Reporting back after an ambitious two year trip to various animal farming operations worldwide, architect Jose Ahedo recently presented his research project, Domesticated Grounds, at Harvard’s Graduate School of Design. With support from Harvard’s annual Wheelwright Prize, which he was awarded in 2014, Ahedo travelled over 100,000 miles to eight countries across four continents: Germany, Azores Islands, Mongolia, China, India, New Zealand, Bolivia and Paraguay, visiting over 200 farming families on his journey. For the Barcelona-based designer who was born and raised on a dairy farm in rural Spain and has designed and developed Blanca, a dairy farm and educational facility in the Pyrenees, this project is the continuation of a longstanding goal: to demystify the struggles of rural farming communities and create opportunities for designers to reconceive how we think about farming today, for the future.

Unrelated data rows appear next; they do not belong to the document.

Relaxed structures: IrPd

Films of IrPd with (10-11) faces were cut to different thicknesses. Each has the bulk's composition, and bare surfaces. Indices refer to the conventional cell of the ordered crystal (R-3m). On the cubic axes of the simpler crystal in which Pd and Ir aren't told apart, (10-11) is of the type {533}. The in-plane lattice was held at the bulk's, and all atoms relaxed.

IrPd (R-3m), relaxed in PBE (VASP):
{"group": "R-3m", "cell": {"a": 2.762, "c": 26.968}, "sites": [["Ir", "6c", 0, 0, 0.1269], ["Pd", "6c", 0, 0, 0.3763]]}

The (10-11) surface of IrPd (R-3m), 4.8 Å film, relaxed in PBE (VASP):
8
Lattice="9.1297 0 0 -0.4177 2.7298 0 0 0 17.1749" pbc="T T F"
Pd 7.301 2.514 6.641
Ir 5.325 0.815 7.199
Ir 2.984 1.853 7.736
Pd 0.851 0.13 8.06
Pd 7.443 1.139 9.115
Ir 4.893 2.145 9.439
Ir 2.969 0.454 9.976
Pd 0.576 1.485 10.534

The (10-11) surface of IrPd (R-3m), 7.1 Å film, relaxed in PBE (VASP):
12
Lattice="9.1297 0 0 -0.4177 2.7298 0 0 0 19.5572" pbc="T T F"
Pd 7.292 2.513 6.535
Ir 5.319 0.814 7.274
Ir 2.98 1.853 7.764
Pd 0.878 0.134 8.096
Pd 7.485 1.145 8.941
Ir 4.993 2.161 9.548
Ir 2.884 0.441 10.009
Pd 0.392 1.457 10.616
Pd 6.999 2.468 11.461
Ir 4.896 0.749 11.793
Ir 2.558 1.788 12.284
Pd 0.585 0.089 13.022

The (10-11) surface of IrPd (R-3m), 9.5 Å film, relaxed in PBE (VASP):
16
Lattice="9.1297 0 0 -0.4177 2.7298 0 0 0 21.9395" pbc="T T F"
Pd 7.286 2.512 6.506
Ir 5.329 0.815 7.257
Ir 2.992 1.855 7.777
Pd 0.894 0.137 8.058
Pd 7.503 1.148 8.907
Ir 4.964 2.156 9.552
Ir 2.932 0.449 10.08
Pd 0.449 1.466 10.596
Pd 7.01 2.469 11.344
Ir 4.945 0.757 11.86
Ir 2.495 1.779 12.387
Pd 0.374 0.057 13.033
Pd 6.983 1.068 13.881
Ir 4.467 2.08 14.162
Ir 2.548 0.39 14.682
Pd 0.174 1.423 15.434

Relaxed structures: TiHfCN

Films of TiHfCN with (110) faces were cut to different thicknesses. Each has the bulk's composition, and bare surfaces. Indices refer to the conventional cell of the ordered crystal (P4/mmm). The in-plane lattice was held at the bulk's, and all atoms relaxed.

TiHfCN (P4/mmm), relaxed in PBE (CP2K):
{"group": "P4/mmm", "cell": {"a": 3.174, "c": 4.39}, "sites": [["C", "1c", 0.5, 0.5, 0], ["Hf", "1a", 0, 0, 0], ["N", "1b", 0, 0, 0.5], ["Ti", "1d", 0.5, 0.5, 0.5]]}

The (110) surface of TiHfCN (P4/mmm), 4.5 Å film, relaxed in PBEsol (VASP):
8
Lattice="4.3687 0 0 0 4.4573 0 0 0 15.2287" pbc="T T F"
C 0 0 6.499
Hf 0 2.229 6.527
N 2.184 2.229 6.511
Ti 2.184 0 6.666
Ti 2.184 2.229 8.563
Hf 0 0 8.702
N 2.184 0 8.718
C 0 2.229 8.729

The (110) surface of TiHfCN (P4/mmm), 4.5 Å film, relaxed in PBE (CP2K):
8
Lattice="4.3899 0 0 0 4.4883 0 0 0 15.2287" pbc="T T F"
C 0 0 6.511
Hf 0 2.244 6.516
N 2.195 2.244 6.499
Ti 2.195 0 6.656
Ti 2.195 2.244 8.573
Hf 0 0 8.713
N 2.195 0 8.73
C 0 2.244 8.718

The (110) surface of TiHfCN (P4/mmm), 6.7 Å film, relaxed in PBEsol (VASP):
12
Lattice="4.3687 0 0 0 4.4573 0 0 0 17.4573" pbc="T T F"
C 0 0 6.454
Hf 0 2.229 6.545
N 2.184 2.229 6.559
Ti 2.184 0 6.707
Hf 0 0 8.729
N 2.184 0 8.729
C 0 2.229 8.729
Ti 2.184 2.229 8.729
Ti 2.184 0 10.75
Hf 0 2.229 10.912
N 2.184 2.229 10.898
C 0 0 11.003

The (110) surface of TiHfCN (P4/mmm), 6.7 Å film, relaxed in PBE (CP2K):
12
Lattice="4.3899 0 0 0 4.4883 0 0 0 17.4573" pbc="T T F"
C 0 0 6.455
Hf 0 2.244 6.531
N 2.195 2.244 6.535
Ti 2.195 0 6.689
Hf 0 0 8.729
N 2.195 0 8.729
C 0 2.244 8.729
Ti 2.195 2.244 8.729
Ti 2.195 0 10.769
Hf 0 2.244 10.927
N 2.195 2.244 10.922
C 0 0 11.003

The (110) surface of TiHfCN (P4/mmm), 8.9 Å film, relaxed in PBEsol (VASP):
16
Lattice="4.3687 0 0 0 4.4573 0 0 0 19.686" pbc="T T F"
C 0 0 6.454
Hf 0 2.229 6.546
N 2.184 2.229 6.587
Ti 2.184 0 6.713
N 2.184 0 8.711
C 0 2.229 8.686
Hf 0 0 8.761
Ti 2.184 2.229 8.778
Ti 2.184 0 10.908
Hf 0 2.229 10.925
C 0 0 11
N 2.184 2.229 10.975
Ti 2.184 2.229 12.973
Hf 0 0 13.14
N 2.184 0 13.099
C 0 2.229 13.232

The (110) surface of TiHfCN (P4/mmm), 8.9 Å film, relaxed in PBE (CP2K):
16
Lattice="4.3899 0 0 0 4.4883 0 0 0 19.686" pbc="T T F"
C 0 0 6.448
Hf 0 2.244 6.527
N 2.195 2.244 6.557
Ti 2.195 0 6.686
N 2.195 0 8.699
C 0 2.244 8.677
Hf 0 0 8.754
Ti 2.195 2.244 8.772
Ti 2.195 0 10.914
Hf 0 2.244 10.932
C 0 0 11.009
N 2.195 2.244 10.987
Ti 2.195 2.244 13
N 2.195 0 13.129
Hf 0 0 13.159
C 0 2.244 13.238

Relaxed structures: Pbca PdS2(001) on Fd-3m Si(100)

1 cell of PdS2(001) on 2 of Si(100), with [010] along [001]; the film is strained by −0.9% and −2.3% in the plane and +3.4% along its normal. The learned potential PET-MAD placed the film on the substrate, for up to three pairs of terminations. DFT then relaxed up to 6 Å on each side of the interface, with the rest of the substrate held and the rest of the film rigid, and the same atoms of each slab alone.

The interface (4 H, 12 Pd, 24 S and 34 Si atoms), relaxed in r2SCAN+rVV10:
74
Lattice="3.8403 3.8403 0 -3.8403 3.8403 0 0 0 60.48" pbc="T T F"
H -1.917 5.5 7.653
H 1.923 5.5 7.653
H -1.926 3.691 8.803
H 1.915 3.691 8.803
Si -1.92 2.223 9.026
Si 1.92 2.223 9.026
Si -0.001 1.895 10.318
Si -0.001 5.736 10.318
Si 0 3.818 11.674
Si 0 7.658 11.674
Si -1.921 3.842 13.03
Si 1.92 3.842 13.03
Si -1.92 1.92 14.385
Si 1.92 1.92 14.385
Si 0 1.92 15.742
Si 0 5.76 15.742
Si 0 0 17.1
Si 0 3.84 17.1
Si -1.92 3.84 18.458
Si 1.92 3.84 18.458
Si -1.92 1.92 19.816
Si 1.92 1.92 19.816
Si 0 1.92 21.173
Si 0 5.76 21.173
Si 0 0 22.531
Si 0 3.84 22.531
Si -1.92 3.84 23.889
Si 1.92 3.84 23.889
Si -1.92 1.92 25.247
Si 1.92 1.92 25.247
Si -0.001 5.771 26.558
Si 0 1.92 26.654
Si -0.006 3.914 27.958
Si 0 7.619 27.984
Si -1.906 3.82 29.341
Si 1.897 3.806 29.339
Si -1.19 1.871 30.5
Si 1.218 1.903 30.52
S 0.096 7.014 32.25
S -0.584 3.981 32.35
Pd -1.758 2.037 32.895
Pd 2.014 2.052 32.883
S 0.152 0.853 33.622
S 0.926 4.002 33.718
S -1.868 2.739 35.956
S -1.085 5.799 35.952
Pd -3.808 3.862 36.605
Pd 0.036 3.857 36.601
S 1.147 1.923 37.273
S 1.937 4.97 37.275
S -0.773 3.843 39.869
S 0.014 6.892 39.869
Pd -1.886 1.941 40.525
Pd -1.884 5.779 40.525
S 0.052 0.828 41.176
S 0.842 3.875 41.178
S -1.866 2.746 43.769
S -1.078 5.796 43.769
Pd -3.805 3.859 44.422
Pd 0.033 3.86 44.424
S 1.147 1.923 45.074
S 1.937 4.97 45.076
S -0.773 3.843 47.67
S 0.014 6.892 47.671
Pd -1.886 1.941 48.326
Pd -1.884 5.779 48.326
S 0.05 0.831 48.97
S 0.845 3.876 48.971
S -1.871 2.742 51.531
S -1.077 5.791 51.533
Pd 0.036 3.849 52.162
Pd -3.811 3.858 52.162
S 1.145 1.911 52.837
S 1.93 4.965 52.836

The strained slab of Pbca PdS2(001) alone (12 Pd and 24 S atoms), relaxed in r2SCAN+rVV10:
36
Lattice="3.8403 3.8403 0 -3.8403 3.8403 0 0 0 34.56" pbc="T T F"
S -0.797 3.838 6.914
S -0.007 6.888 6.914
Pd -1.912 1.951 7.606
Pd -1.895 5.773 7.606
S 0.032 0.827 8.23
S 0.823 3.877 8.23
S -1.891 2.755 10.774
S -1.097 5.803 10.772
Pd 0.012 0.026 11.426
Pd 0.013 3.865 11.425
S 1.124 1.927 12.079
S 1.914 4.975 12.081
S -0.796 3.847 14.676
S -0.009 6.897 14.676
Pd -1.909 1.945 15.331
Pd 1.933 1.944 15.331
S 0.029 0.833 15.983
S 0.819 3.879 15.984
S -1.889 2.751 18.576
S -1.101 5.8 18.576
Pd 0.013 0.023 19.228
Pd 0.01 3.865 19.23
S 1.124 1.927 19.881
S 1.914 4.975 19.883
S -0.796 3.847 22.477
S -0.009 6.897 22.477
Pd -1.909 1.945 23.133
Pd 1.933 1.944 23.133
S 0.027 0.835 23.776
S 0.822 3.88 23.777
S -1.894 2.747 26.338
S -1.1 5.795 26.34
Pd 0.007 0.022 26.968
Pd 0.013 3.853 26.969
S 1.122 1.915 27.644
S 1.907 4.97 27.643

Relaxed point defects in YZn (Pm-3m)

Each is one defect in a periodic cell, named by the atoms that it adds and removes. Nearby atoms may have rearranged, and its site needn't be the most stable one. Unless it was free, the lattice is the bulk crystal's, which may come from another functional.

One Y vacancy (Y26Zn27), relaxed in r2SCAN:
53
Lattice="10.6985 0 0 0 10.6985 0 0 0 10.6985" pbc="T T T"
Y 3.432 0 0
Y 7.267 0 0
Y 0 3.432 0
Y 3.576 3.576 0
Y 7.123 3.576 0
Y 3.576 7.123 0
Y 7.123 7.123 0
Y 0 7.267 0
Zn 1.811 1.811 1.811
Zn 5.349 1.756 1.756
Zn 8.887 1.811 1.811
Zn 1.756 5.349 1.756
Zn 5.349 5.349 1.787
Zn 8.943 5.349 1.756
Zn 1.811 8.887 1.811
Zn 5.349 8.943 1.756
Zn 8.887 8.887 1.811
Y 0 0 3.432
Y 3.576 0 3.576
Y 7.123 0 3.576
Y 0 3.576 3.576
Y 3.569 3.569 3.569
Y 7.13 3.569 3.569
Y 0 7.123 3.576
Y 3.569 7.13 3.569
Y 7.13 7.13 3.569
Zn 1.756 1.756 5.349
Zn 5.349 1.787 5.349
Zn 8.943 1.756 5.349
Zn 1.787 5.349 5.349
Zn 5.349 5.349 5.349
Zn 8.912 5.349 5.349
Zn 1.756 8.943 5.349
Zn 5.349 8.912 5.349
Zn 8.943 8.943 5.349
Y 3.576 0 7.123
Y 7.123 0 7.123
Y 0 3.576 7.123
Y 3.569 3.569 7.13
Y 7.13 3.569 7.13
Y 0 7.123 7.123
Y 3.569 7.13 7.13
Y 7.13 7.13 7.13
Y 0 0 7.267
Zn 1.811 1.811 8.887
Zn 5.349 1.756 8.943
Zn 8.887 1.811 8.887
Zn 1.756 5.349 8.943
Zn 5.349 5.349 8.912
Zn 8.943 5.349 8.943
Zn 1.811 8.887 8.887
Zn 5.349 8.943 8.943
Zn 8.887 8.887 8.887

One Zn vacancy (Y27Zn26), relaxed in r2SCAN:
53
Lattice="10.6985 0 0 0 10.6985 0 0 0 10.6985" pbc="T T T"
Y 7.132 7.132 0.006
Zn 5.409 1.783 1.783
Zn 8.855 1.783 1.783
Zn 5.344 5.344 1.783
Zn 8.921 5.344 1.783
Zn 1.783 5.409 1.783
Zn 1.783 8.855 1.783
Zn 5.344 8.921 1.783
Zn 8.921 8.921 1.783
Y 3.569 3.569 3.569
Y 7.132 3.579 3.579
Y 10.696 3.569 3.569
Y 3.579 7.132 3.579
Y 7.132 7.132 3.56
Y 10.686 7.132 3.579
Y 3.569 10.696 3.569
Y 7.132 10.686 3.579
Y 10.696 10.696 3.569
Zn 5.344 1.783 5.344
Zn 8.921 1.783 5.344
Zn 1.783 5.344 5.344
Zn 1.783 8.921 5.344
Zn 1.783 1.783 5.409
Zn 5.351 5.351 5.351
Zn 8.914 5.351 5.351
Zn 5.351 8.914 5.351
Zn 8.914 8.914 5.351
Y 7.132 0.006 7.132
Y 3.579 3.579 7.132
Y 7.132 3.56 7.132
Y 10.686 3.579 7.132
Y 0.006 7.132 7.132
Y 3.56 7.132 7.132
Y 7.132 7.132 7.132
Y 3.579 10.686 7.132
Y 10.686 10.686 7.132
Zn 1.783 1.783 8.855
Zn 5.344 1.783 8.921
Zn 8.921 1.783 8.921
Zn 1.783 5.344 8.921
Zn 5.351 5.351 8.914
Zn 8.914 5.351 8.914
Zn 1.783 8.921 8.921
Zn 5.351 8.914 8.914
Zn 8.914 8.914 8.914
Y 3.569 3.569 10.696
Y 7.132 3.579 10.686
Y 10.696 3.569 10.696
Y 3.579 7.132 10.686
Y 10.686 7.132 10.686
Y 3.569 10.696 10.696
Y 7.132 10.686 10.686
Y 10.696 10.696 10.696

Relaxed structures: BeS

In BeS, one S atom in 27 was replaced by Si or Bi. All runs used one cell of 54 atoms, in which the atoms and the lattice relaxed.

Si substituting for S in BeS (F-43m), 1 in 27, spin-polarized, relaxed in r2SCAN:
{"group": "F-43m", "cell": {"a": 14.647}, "sites": [["Be", "4a", 0, 0, 0], ["Be", "16e", 0.1612, 0.1612, 0.6612], ["Be", "16e", 0.1666, 0.1666, 0.3334], ["Be", "24f", 0, 0, 0.3333], ["Be", "48h", 0.0002, 0.1668, 0.1668], ["S", "16e", 0.0833, 0.0833, 0.4167], ["S", "16e", 0.0834, 0.0834, 0.0834], ["S", "24g", 0.0834, 0.25, 0.25], ["S", "48h", 0.0825, 0.0825, 0.7503], ["Si", "4d", 0.25, 0.25, 0.75]]}

Si substituting for S in BeS (F-43m), 1 in 27, spin-polarized, relaxed in PBEsol:
{"group": "F-43m", "cell": {"a": 14.552}, "sites": [["Be", "4a", 0, 0, 0], ["Be", "16e", 0.1611, 0.1611, 0.6611], ["Be", "16e", 0.1667, 0.1667, 0.3333], ["Be", "24f", 0, 0, 0.3333], ["Be", "48h", 0.0002, 0.1668, 0.1668], ["S", "16e", 0.0834, 0.0834, 0.4166], ["S", "16e", 0.0834, 0.0834, 0.0834], ["S", "24g", 0.0834, 0.25, 0.25], ["S", "48h", 0.0825, 0.0825, 0.7503], ["Si", "4d", 0.25, 0.25, 0.75]]}

Bi substituting for S in BeS (F-43m), 1 in 27, spin-polarized, relaxed in r2SCAN:
{"group": "F-43m", "cell": {"a": 14.714}, "sites": [["Be", "4a", 0, 0, 0], ["Be", "16e", 0.1562, 0.1562, 0.6562], ["Be", "16e", 0.1665, 0.1665, 0.3335], ["Be", "24f", 0, 0, 0.3332], ["Be", "48h", 0.0005, 0.1669, 0.1669], ["Bi", "4d", 0.25, 0.25, 0.75], ["S", "16e", 0.0833, 0.0833, 0.4167], ["S", "16e", 0.0834, 0.0834, 0.0834], ["S", "24g", 0.0835, 0.25, 0.25], ["S", "48h", 0.0811, 0.0811, 0.75]]}

Bi substituting for S in BeS (F-43m), 1 in 27, spin-polarized, relaxed in PBEsol:
{"group": "F-43m", "cell": {"a": 14.617}, "sites": [["Be", "4a", 0, 0, 0], ["Be", "16e", 0.1559, 0.1559, 0.6559], ["Be", "16e", 0.1666, 0.1666, 0.3334], ["Be", "24f", 0, 0, 0.3333], ["Be", "48h", 0.0005, 0.1669, 0.1669], ["Bi", "4d", 0.25, 0.25, 0.75], ["S", "16e", 0.0833, 0.0833, 0.4167], ["S", "16e", 0.0834, 0.0834, 0.0834], ["S", "24g", 0.0835, 0.25, 0.25], ["S", "48h", 0.0811, 0.0811, 0.7502]]}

Ahedo’s project is a rigorous and often very intimate exploration of design and domesticity in animal-farming operations. The Wheelwright Prize, with its emphasis on travel and field research, was the perfect opportunity to get access to otherwise hard to access geographies and communities. Along the way, Ahedo spent time with over 200 families working in animal farming and also met with various university technicians, scientists, local governments and policy makers. His travels spanned a variety of poor and wealthy communities in order to explore the asymmetry that exists in animal farming today.
Through photographs—aerial views that depict entire landscapes to intimate, close-up portraits of the farmers he met—and written documentation, (he mentioned that the next step will be to translate these materials into architectural drawings), Ahedo is expanding how we understand farming systems and beyond. He also draws attention to the ways that these farm systems touch on issues ranging from the significance of our cultural and architectural traditions, infrastructural design and policy-making, questions brought up by technological advancements, and the many social issues still present in animal production. Ultimately, in his talk at Harvard the architect remarked, “this is about very well-established, traditional dialectics—between human and animal, natural and artificial, rural and urban—that have changed into something else and that can no longer be considered in the ways they have always been considered.”
Speaking about the precision and “embedded knowledge” within the production strategies he encountered on his trip, he noted that “if anything ties all the systems together, it’s an extreme and radical efficiency—they use everything they have.” In that vein, he concluded the talk with a call-to-arms, encouraging the audience to embrace their double duty as consumers and designers. While that “double-duty” may not apply to all of us, we can accomplish a lot by thinking about what we’re saying with our wallets.